Since 2015, three hydrogen -powered cars have been offered for sale from three different car companies: the Honda Clarity Fuel Cell, the Hyundai Nexo SUV, and the Toyota Mirai. California has also implemented medium- and heavy-duty buses using hydrogen fuel. One significant benefit to hydrogen fuel cell vehicles is that it takes about the same time as filling a tank with gas, say auto developers.
Hydrogen fuel would require costly large-scale infrastructure development, but technological advances are making hydrogen production more efficient and cheaper. Those advances, along with governments’ commitment to decarbonization could help drive a new clean hydrogen economy.
But how clean hydrogen is depends on how it’s produced. Most hydrogen currently produced in the U.S. uses a steam-reforming process via natural gas called “grey” hydrogen. “Green” hydrogen is produced by an electrolysis process with clean energy. “Blue” hydrogen is produced from fossil-fuel coupled with carbon capture, in which CO2 is filtered out of emissions and stored underground, though there are increasingly more efforts to find beneficial uses for that carbon.
The research, development, and demonstration funding announced last week by the department is meant to work in concert with hydrogen-related development funded by last year’s Bipartisan Infrastructure Law.
Under that bill, the U.S. Department of Energy is authorized invest $7 billion to fund up to 10 regional clean hydrogen hubs, defined as “a network of clean hydrogen producers, potential clean hydrogen consumers and connective infrastructure located in close proximity” to be sited across the country.
Funding for those hydrogen hubs come with some restraints, however.

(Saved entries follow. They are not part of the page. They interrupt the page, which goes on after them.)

Relaxed surfaces of LaPO4 (P21/c)

Miller indices refer to the conventional cell with roughly a = 6.5 Å, b = 7.1 Å, c = 8.3 Å, beta = 126.6°. A slab's termination, or an adsorbate's site, needn't be the most stable one. Unless it was free, the lattice is the bulk crystal's, which may come from another functional.

A (011) slab (12 La, 48 O and 12 P atoms), relaxed in r2SCAN:
72
Lattice="6.5112 0 0 1.5849 9.7448 0 0 0 31.0663" pbc="T T F"
O 4.374 2.192 7.833
O 6.407 3.646 8.611
P 5.401 2.513 8.912
La 2.222 2.407 8.969
O 6.329 1.308 9.275
O 4.126 6.085 9.377
O 2.53 0.067 9.709
O 2.083 4.635 9.819
O 4.514 2.965 10.119
O 6.067 8.174 10.205
La 6.253 5.623 10.341
P 3.017 5.747 10.354
O 2.006 6.899 10.607
P 5.043 9.181 10.774
La 1.744 9.309 10.968
O 1.937 2.208 11.334
O 4.354 0.483 11.475
O 3.697 5.318 11.695
O 4.063 8.54 11.789
O 6.506 3.75 11.994
P 0.983 2.674 12.453
La 4.213 2.754 12.506
O 6.177 6.556 12.642
O 6.635 1.442 12.855
O 1.455 8.284 13.294
O 1.927 3.159 13.554
La 3.868 6.99 13.684
P 7.077 7.094 13.757
O 1.559 6.039 14.269
O 4.009 1.108 14.366
O 4.23 4.55 14.501
O 6.107 7.6 14.843
O 3.678 9.224 14.769
O 6.07 2.967 15.14
La 6.298 0.459 15.245
P 3.002 0.549 15.385
P 5.094 4.027 15.682
La 1.798 4.117 15.821
O 2.026 1.61 15.926
O 3.573 6.721 16.223
O 6.003 5.097 16.298
O 3.866 0.027 16.566
O 4.087 3.468 16.7
O 1.61 8.283 16.798
P 2.604 7.228 17.309
La 5.813 7.331 17.382
O 6.169 1.418 17.513
O 1.715 6.038 17.772
O 1.461 3.135 18.211
O 3.504 7.766 18.424
La 3.883 1.823 18.561
P 0.602 1.903 18.613
O 1.59 0.826 19.072
O 5.618 5.782 19.277
O 5.984 9.003 19.372
O 3.743 4.094 19.591
O 6.159 2.368 19.732
La 1.425 5.013 20.098
P 4.638 5.141 20.293
O 7.675 7.422 20.459
P 6.664 8.575 20.713
La 3.428 8.699 20.725
O 3.582 1.612 20.948
O 3.614 6.148 20.861
O 7.597 9.687 21.247
O 5.566 4.51 21.357
O 5.555 8.237 21.689
O 1.767 3.268 21.791
La 5.874 2.169 22.097
P 2.695 2.063 22.154
O 1.689 0.931 22.455
O 3.722 2.385 23.234

A (10-1) slab (8 La, 32 O and 8 P atoms), relaxed in r2SCAN:
48
Lattice="6.8637 0 0 0 7.0967 0 0 0 28.9802" pbc="T T F"
O 6.509 2.21 7.961
O 4.04 1.664 8.464
P 5.391 2.143 8.988
La 1.68 1.408 9.137
O 1.716 3.681 9.423
O 0.98 6.091 9.665
O 5.257 3.443 9.861
O 5.98 1.097 10.045
P 1.559 4.847 10.373
La 5.248 5.908 10.572
O 3.529 0.694 11.04
O 2.911 5.129 11.072
O 0.562 4.526 11.545
O 1.35 1.642 11.583
P 2.68 1.187 12.212
La 5.949 2.438 12.184
O 5.866 7.068 12.626
O 3.405 2.37 12.918
O 5.003 4.806 12.913
O 2.478 0.121 13.308
La 2.374 4.735 13.516
P 5.703 5.966 13.689
O 0.87 2.827 14.108
O 0.176 5.567 14.301
O 5.511 2.018 14.679
O 4.817 6.375 14.872
P 6.848 2.418 15.291
La 3.313 1.186 15.464
O 3.209 3.669 15.672
O 0.684 1.258 16.068
O 2.282 5.918 16.062
O 6.685 3.519 16.354
P 3.007 4.735 16.769
La 6.602 5.986 16.796
O 5.125 0.977 17.436
O 4.337 5.191 17.397
O 2.776 1.58 17.908
O 2.158 4.242 17.94
La 0.44 2.36 18.408
P 4.128 1.299 18.607
O 6.571 4.645 18.935
O 0.43 6.991 19.119
O 4.707 2.542 19.315
O 3.971 0.133 19.558
La 4.007 4.956 19.844
P 0.296 5.691 19.992
O 1.648 5.212 20.516
O 6.042 5.758 21.019

A (010) slab (8 La, 32 O and 8 P atoms), relaxed in r2SCAN:
48
Lattice="6.5112 0 0 1.5849 6.6782 0 0 0 29.723" pbc="T T F"
O 4.548 1.871 7.925
O 2.45 3.285 8.555
P 3.392 2.111 8.897
La 6.682 2.048 9.005
O 2.452 0.883 9.06
O 1.612 6.221 9.235
O 6.273 4.407 9.397
La 3.839 5.22 10.145
P 7.129 5.465 10.139
O 4.088 2.538 10.238
O 6.074 6.408 10.73
O 1.515 4.82 11.226
O 6.637 1.801 11.385
O 2.013 0.191 11.979
P 1.093 1.311 12.483
La 4.326 1.47 12.464
O 4.255 4.208 12.459
O 2.03 2.431 12.938
O 6.023 5.837 13.438
O 0.192 0.765 13.619
P 5.09 4.652 13.69
La 1.784 4.771 13.709
O 6.044 3.486 14.045
O 4.053 4.97 14.779
O 4.043 1.708 14.944
O 2.052 3.192 15.678
La 6.312 1.907 16.014
P 3.006 2.026 16.033
O 7.904 5.913 16.104
O 2.073 0.841 16.285
O 6.066 4.247 16.785
P 7.003 5.367 17.24
O 3.842 2.471 17.264
La 3.771 5.208 17.259
O 6.083 6.487 17.744
O 1.459 4.877 18.338
O 6.581 1.858 18.497
O 2.022 0.27 18.993
O 4.008 4.14 19.485
P 0.967 1.213 19.584
La 4.257 1.458 19.578
O 1.823 2.271 20.326
O 6.484 0.458 20.488
La 1.414 4.63 20.718
O 5.644 5.795 20.663
P 4.704 4.567 20.826
O 5.646 3.393 21.168
O 3.548 4.808 21.798

A (001) slab (8 La, 32 O and 8 P atoms), relaxed in r2SCAN:
48
Lattice="6.5112 0 0 0 7.0967 0 0 0 28.6438" pbc="T T F"
O 4.668 1.061 7.884
O 4.549 5.016 8.504
O 2.58 2.465 8.566
P 3.529 1.282 8.881
O 2.526 0.091 9.034
La 0.187 1.254 9.185
O 0.052 3.651 9.272
La 2.414 4.742 9.583
P 5.553 4.777 9.604
O 6.478 5.993 9.928
O 4.321 1.525 10.21
O 4.736 4.472 10.894
O 2.069 2.936 11.281
O 0.219 1.288 11.735
O 2.107 5.685 11.828
P 1.088 2.433 12.351
La 4.293 2.436 12.448
O 4.034 7.061 12.73
O 0.086 3.502 12.801
La 6.293 5.961 12.847
P 3.004 5.963 13.044
O 1.991 1.948 13.485
O 3.836 4.74 13.509
O 2.015 6.317 14.17
O 6.081 0.779 14.474
O 4.26 2.356 15.135
O 6.105 5.148 15.159
P 5.092 1.133 15.6
La 1.804 1.136 15.797
O 1.499 3.595 15.843
O 4.063 0.036 15.913
La 3.803 4.661 16.196
P 0.496 4.664 16.293
O 5.989 1.411 16.816
O 1.366 5.809 16.909
O 6.027 4.161 17.363
O 3.36 2.624 17.75
O 3.775 5.571 18.434
O 1.618 1.104 18.716
P 2.543 2.32 19.04
La 5.682 2.354 19.06
O 1.532 3.446 19.372
La 1.398 5.842 19.459
O 5.57 7.006 19.609
P 4.567 5.814 19.763
O 3.547 2.081 20.139
O 5.516 4.631 20.077
O 3.428 6.035 20.759

A (012) slab (16 La, 64 O and 16 P atoms), relaxed in r2SCAN:
96
Lattice="6.5112 0 0 1.5849 15.686 0 0 0 27.8873" pbc="T T F"
O 0.453 2.652 7.788
O 2.673 3.961 7.761
O 4.428 10.032 8.084
O 2.052 15.315 8.487
P 1.497 3.436 8.572
La 4.842 3.421 8.672
O 4.825 1.005 9.105
O 6.393 8.786 9.21
La 2.282 9.943 9.242
P 5.47 10.048 9.197
O 6.486 11.207 9.201
O 0.639 4.534 9.29
O 4.593 5.817 9.288
O 2.623 7.499 9.277
P 7.422 15.549 9.48
O 2.172 2.557 9.708
O 6.486 14.344 9.692
La 2.466 0.066 9.761
P 3.568 6.617 10.124
La 6.798 6.687 10.36
O 4.6 10.193 10.491
O 2.122 11.823 10.719
O 0.116 0.242 10.774
O 3.941 13.558 10.844
O 2.617 5.707 10.936
O 4.658 3.464 11.051
O 4.464 7.441 11.069
La 6.257 12.597 11.425
O 2.004 9.05 11.457
P 2.971 12.681 11.664
O 2.582 0.994 12.107
La 2.299 3.613 12.144
O 6.387 4.987 12.213
P 5.517 3.705 12.303
O 5.988 14.963 12.326
O 6.522 2.568 12.507
O 6.576 10.328 12.54
O 1.949 13.506 12.459
O 3.839 11.855 12.64
O 6.73 7.877 12.724
P 1.07 9.182 12.687
La 4.293 9.234 12.744
P 3.432 0.154 13.119
La 0.105 0.197 13.197
O 4.492 3.847 13.438
O 2.174 5.39 13.896
O 2.015 9.342 13.869
O 3.985 15.038 13.922
O 4.337 1.032 13.991
O 4.111 7.069 13.965
O 6.081 12.765 14.018
O 2.019 2.574 14.449
La 6.406 6.225 14.691
P 3.079 6.268 14.769
La 3.803 12.874 15.143
O 4.257 10.253 15.247
P 7.026 12.926 15.201
O 7.878 14.231 15.163
O 1.52 11.78 15.348
O 6.5 3.853 15.381
O 6.147 8.601 15.428
P 0.994 2.716 15.584
O 2.108 7.144 15.561
O 6.636 1.434 15.674
La 4.213 2.808 15.744
O 3.929 5.427 15.781
P 5.125 9.426 16.224
O 6.092 13.058 16.43
La 1.839 9.511 16.463
O 1.853 2.957 16.837
O 3.632 14.667 16.818
O 3.894 0.714 16.951
O 4.156 8.55 17.043
O 6.395 6.18 17.113
O 5.974 10.285 17.168
O 3.496 11.914 17.396
La 7.809 15.42 17.527
P 4.528 15.491 17.764
La 4.045 6.355 18.127
O 4.339 3.865 18.179
O 1.61 7.763 18.195
P 0.674 6.558 18.407
O 1.918 0.604 18.599
O 5.872 1.888 18.597
La 5.814 12.164 18.645
O 5.473 14.609 18.611
O 1.61 10.901 18.687
P 2.626 12.059 18.69
O 1.703 13.321 18.678
O 1.687 5.417 18.782
La 1.669 3 19.216
P 5.014 2.986 19.315
O 6.044 6.793 19.4
O 3.668 12.075 19.803
O 3.838 2.46 20.127
O 6.058 3.77 20.1

A (20-1) slab (16 La, 64 O and 16 P atoms), relaxed in r2SCAN:
96
Lattice="7.0967 0 0 0 13.7681 0 0 0 29.3409" pbc="T T F"
O 3.527 4.455 7.938
O 6.048 4.779 8.007
La 1.235 4.016 8.11
O 1.451 1.759 8.312
P 4.738 4.844 8.814
O 2.012 13.132 8.979
P 1.997 0.811 9.411
O 4.449 6.225 9.465
O 0.243 8.53 9.474
O 4.812 9.049 9.5
La 2.665 8.034 9.596
O 1.582 5.762 9.822
O 3.309 1.373 10.022
O 4.895 3.904 10.046
P 6.111 8.92 10.314
O 0.739 3.548 10.399
O 0.983 0.851 10.625
La 5.758 1.742 10.764
P 1.21 4.881 11.037
La 1.116 11.973 11.016
O 5.846 13.049 10.984
O 6.431 10.251 11.073
O 3.475 12.144 11.283
O 2.127 9.618 11.383
O 5.841 7.945 11.511
O 0.124 5.491 11.918
O 2.959 7.414 11.872
O 2.412 4.59 11.951
La 4.783 5.728 11.97
P 4.678 12.734 11.952
La 2.35 1.925 12.491
O 4.365 0.385 12.589
P 2.496 8.73 12.582
O 4.743 3.119 12.714
O 7.002 2.212 12.83
O 1.526 13.447 13.023
O 5.151 11.904 13.166
O 1.311 8.375 13.504
O 3.589 9.327 13.465
La 6.063 9.546 13.469
O 0.81 11.188 13.489
P 5.912 2.852 13.709
La 1.179 5.812 14.229
O 5.946 6.962 14.209
P 1.199 12.502 14.185
O 3.648 6.095 14.254
O 6.331 4.177 14.353
O 1.981 3.481 14.472
O 5.529 1.936 14.869
O 2.783 1.241 14.988
O 2.397 12.223 15.131
O 0.099 13.091 15.087
La 4.728 13.373 15.112
P 4.747 6.684 15.156
P 2.364 2.565 15.632
O 4.86 10.81 15.837
O 4.358 7.998 15.852
La 2.514 9.639 15.872
O 0.04 9.858 15.876
O 1.603 7.282 16.175
O 5.074 5.739 16.318
O 3.453 3.205 16.511
O 1.195 2.298 16.627
O 0.817 5.033 16.752
P 6.044 10.455 16.759
La 5.899 3.492 16.85
O 5.96 0.827 17.39
P 1.13 6.451 17.389
La 1.234 13.458 17.371
O 3.673 13.694 17.422
O 6.508 11.772 17.468
O 2.292 11.24 17.83
O 5.676 9.568 17.958
O 7.023 7.042 18.058
P 4.758 0.537 18.303
La 4.664 7.212 18.325
O 2.883 8.935 18.267
O 2.298 6.137 18.356
La 2.209 3.676 18.577
O 4.531 4.566 18.716
O 4.288 1.869 18.941
P 2.562 10.266 19.027
O 1.347 1.514 19.295
O 6.857 4.044 19.319
O 5.13 13.424 19.518
La 6.213 11.152 19.745
O 1.264 10.136 19.841
P 5.545 4.606 19.93
O 3.791 10.656 19.867
O 0.901 12.96 19.876
O 5.56 6.054 20.362
P 1.189 0.574 20.527
O 5 3.658 21.029
La 4.783 1.401 21.231
O 2.499 0.638 21.334
O 7.075 0.962 21.403

A (211) slab (24 La, 96 O and 24 P atoms), relaxed in r2SCAN:
144
Lattice="10.9193 0 0 4.6322 14.2941 0 0 0 29.5341" pbc="T T F"
O 9.581 0.811 7.294
O 1.204 0.361 7.578
La 7.915 13.815 8.124
P 10.828 0.908 8.215
O 7.392 11.565 8.37
O 10.988 2.381 8.634
La 7.73 0.749 8.729
O 5.708 2.018 8.703
O 10.392 13.457 9.074
O 3.898 3.666 9.368
O 10.466 0.03 9.453
O 3.511 1.195 9.636
P 4.584 2.355 9.7
P 6.998 11.503 9.849
O 8.009 5.101 9.884
La 10.133 4.099 10.014
O 5.518 11.127 10.085
O 10.928 11.264 10.283
P 11.051 12.759 10.309
O 7.188 13.002 10.304
O 12.54 13.25 10.265
O 8.624 2.084 10.432
La 3.398 5.625 10.604
O 7.811 10.536 10.7
O 12.411 7.016 10.894
O 6.944 7.175 10.919
O 5.724 4.994 10.998
P 7.134 5.665 11.011
O 1.441 4.131 11.135
O 5.047 2.227 11.173
La 15 12.79 11.239
O 10.349 8.453 11.358
O 10.23 5.939 11.496
O 10.411 13.293 11.631
P 11.126 7.209 11.712
La 5.896 9.138 11.758
P 8.899 1.949 11.946
O 3.538 10.291 11.861
La 3.586 0.243 11.985
O 9.864 3.11 12.25
O 4.289 7.104 12.262
La 9.815 10.552 12.293
O 9.554 0.62 12.363
O 7.687 5.168 12.392
O 2.032 2.066 12.469
P 1.979 3.597 12.469
O 3.376 4.259 12.608
O 7.583 2.018 12.713
O 12.147 9.928 12.942
P 13.508 10.624 13.018
O 13.362 12.173 12.954
O 5.867 13.612 13.035
La 5.815 3.669 13.096
O 8.006 12.356 13.129
O 7.848 9.168 13.165
O 5.746 11.139 13.242
O 11.362 7.12 13.255
O 12.077 4.001 13.713
P 6.576 12.368 13.675
O 5.116 0.97 13.832
La 9.765 5.203 13.795
P 4.44 7.096 13.795
La 12.037 14.044 13.872
O 5.298 8.341 14.077
O 5.152 5.831 14.345
O 10.723 11.974 14.329
O 14.045 10.187 14.401
La 0.482 1.449 14.476
O 3.078 7.109 14.499
O 8.394 7.092 14.548
P 8.371 8.624 14.489
O 9.764 9.247 14.67
O 2.85 0.789 14.865
P 4.243 1.412 15.045
O 4.219 2.944 14.986
O 9.536 2.927 15.035
La 12.131 8.587 15.058
O 14.121 14.143 15.133
O 7.462 4.205 15.189
O 6.523 12.357 15.205
O 7.315 1.695 15.457
P 8.174 2.94 15.739
La 2.849 4.833 15.739
O 7.498 9.066 15.702
La 5.209 10.286 15.662
O 11.456 6.035 15.821
P 10.67 11.962 15.859
O 1.252 2.916 16.279
O 11.5 13.191 16.292
O 4.766 0.868 16.369
La 6.799 6.367 16.438
O 9.241 11.974 16.405
O 11.379 10.718 16.499
P 14.658 13.706 16.516
O 0.467 0.108 16.592
O 14.803 12.157 16.58
O 5.031 8.018 16.821
O 9.238 5.777 16.927
O 4.927 4.868 17.142
P 10.635 6.439 17.065
O 10.582 7.97 17.065
O 3.06 9.416 17.171
La 7.431 13.778 17.242
O 8.325 2.933 17.272
O 2.75 6.926 17.284
La 9.028 9.793 17.549
P 3.715 8.087 17.588
O 13.708 14.039 17.673
La 6.718 0.898 17.776
P 1.488 2.827 17.823
O 6.835 11.037 17.903
O 2.384 4.097 18.038
O 2.265 1.584 18.176
La 13.165 11.54 18.295
O 11.173 5.905 18.399
O 7.567 7.809 18.361
P 5.479 4.371 18.524
O 6.89 5.042 18.536
O 5.67 2.861 18.615
O 11.122 3.021 18.641
O 9.435 13.794 18.834
La 9.216 4.411 18.93
O 3.99 7.952 19.102
O 10.058 11.328 19.23
P 6.195 11.571 19.226
O 4.706 11.08 19.269
O 6.318 13.066 19.251
O 11.728 13.203 19.449
La 2.481 5.937 19.52
O 4.605 4.936 19.65
P 10.248 12.827 19.685
P 8.029 7.681 19.834
O 9.103 8.841 19.898
O 13.068 10.007 20.081
O 8.716 6.37 20.166
O 6.854 10.873 20.46
O 6.906 8.019 20.832
La 4.884 9.287 20.805
O 12.545 7.655 20.901
O 9.854 12.765 21.164
P 12.705 9.128 21.319
La 9.331 10.515 21.41
O 11.41 9.675 21.956
O 3.033 9.225 22.24

A (30-1) slab (24 La, 96 O and 24 P atoms), relaxed in r2SCAN:
144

For example, at least one hub must produce hydrogen from fossil fuels (with carbon capture), another must be from nuclear and one must be from renewable energy. They will also need to be located in different regions of the U.S. and use energy resources that are abundant in that region, DOE documents state.
The Inflation Reduction Act signed into law last year also created a clean hydrogen production tax credit and enacted big changes in carbon capture tax credits that could also boost hydrogen.
The DOE funding is part of the Biden’s administration’s goal of achieving a 100% clean electric grid by 2035 and a net-zero emissions economy by 2050.
The Hydrogen and Fuel Cell Technologies Office will administer the funding opportunity, with the concept paper phase application due Feb. 24 and the full application due April 28, according to the department.